Agencia de Informacao de Mocambique (Maputo)

Mozambique: Police Ban Demonstrations By Former Migrants - Again

Maputo — The Mozambican police have slapped another indefinite ban on demonstrations by citizens who were once migrant workers in the German Democratic Republic (GDR), and who are known colloquially as "majermanes".

A statement from the Maputo City police command, read out on Mozambican Television's evening news on Tuesday, informed the majermanes that the march planned for this Friday has been banned, as have all future ones until notice to the contrary.

The former migrants have also been banned from gathering in the public garden in the suburb of Alto-Mae, which is the habitual starting point for their demonstrations.

The statement simply cites unspecified "security concerns" as the justification for these measures.

This ban is a repetition of a letter of 26 May sent by the police to the body that claims to represent the majermanes, the Forum of Former Workers from the ex-GDR.

The police may have had genuine security worries in June, because of two major events that took place in Maputo during the month - the African Economic Summit, organised by the World Economic Forum, and the heads of state summit of the ACP (Africa, Caribbean and Pacific) group. But no such events are planned for July.

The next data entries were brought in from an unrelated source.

Task: estimate the DFT-PBEsol result for monoclinic Mg<sub>3</sub>Sr<sub>3</sub>Ca<sub>4</sub>Ba<sub>2</sub> (C2/m).
Answer: E<sub>f</sub> -0.02 eV/atom

Task: estimate the SG4 result for hexagonal Zn<sub>4</sub>LaBa (P6/mmm).
Answer: average DOS within approximately ±0.2 eV of the Fermi level 0.873 states/eV per atom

Calculated properties

We ran rSCAN on AgCrSeTe [Cm] and found that its net magnetic moment is 0.75 μB per atom. We ran DFT-LDA on CuNi3I8 (copper nickel iodide) [C2/m] and found that its net magnetic moment is 0.40 μB per atom. We ran DFT (PBEsol) on bcc iron [Im-3m] and found that its net magnetic moment is 2.14 μB per atom. Experimentally, it has a saturation moment per atom of 2.2 μB (bcc, 0 K). When a rutile vanadium dioxide(100) slab (9.2 Å film) is calculated with DFT-LDA, the net magnetic moment is 0.33 μB per atom. We ran r2SCAN meta-GGA on an ilmenite-type cobalt titanate(0001) slab (14.0 Å film) and found that its net magnetic moment is 0.60 μB per atom. When a two-dimensional crystal of NiClI [R3m] (2 layers) is calculated with MS2, the net magnetic moment is 0.67 μB per atom. We ran DFT (PBE) on the (100) surface plane of TiAu3 intermetallic [I4/mmm] (6.4 Å film) and found that its net magnetic moment is 0.00 μB per atom. We ran DFT (PBEsol) on the (11-20) surface plane of NiFe intermetallic [P-6m2] (6.2 Å film) and found that its net magnetic moment is 1.73 μB per atom.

The police ban is flagrantly illegal. It violates Mozambican legislation on the freedom of assembly and the right to demonstrate.

The law gives citizens the right to demonstrate peacefully, and they need no authorisation from the government, the police, or anyone else to exercise that right. What they must do, however, is inform the police and the local authorities, at least four days in advance, of any planned demonstration, its route, time and purpose.

The law makes clear that this is a notification, not a request for authorisation.

The majermanes are demanding money, supposedly sent from Germany to Maputo in the 1980s, which they claim the Mozambican government still owes them. The government says there is no such debt, and documentation from the German embassy proves that the government is correct.

This, however, has no bearing on the legality of the demonstrations. People are allowed to demonstrate on the streets of Maputo regardless of whether the causes they espouse are to the liking of the authorities or not.

Thus in October 2001 several thousand moslems marched in Maputo, chanting "Long live Bin Laden, long live the Taliban !", and carrying posters of the mass murderer Osama bin Laden. Nobody tried to stop them.

It is true that some of the majermane protests have degenerated into violence. But that does not give the police the right to impose a blanket ban on all future demonstrations.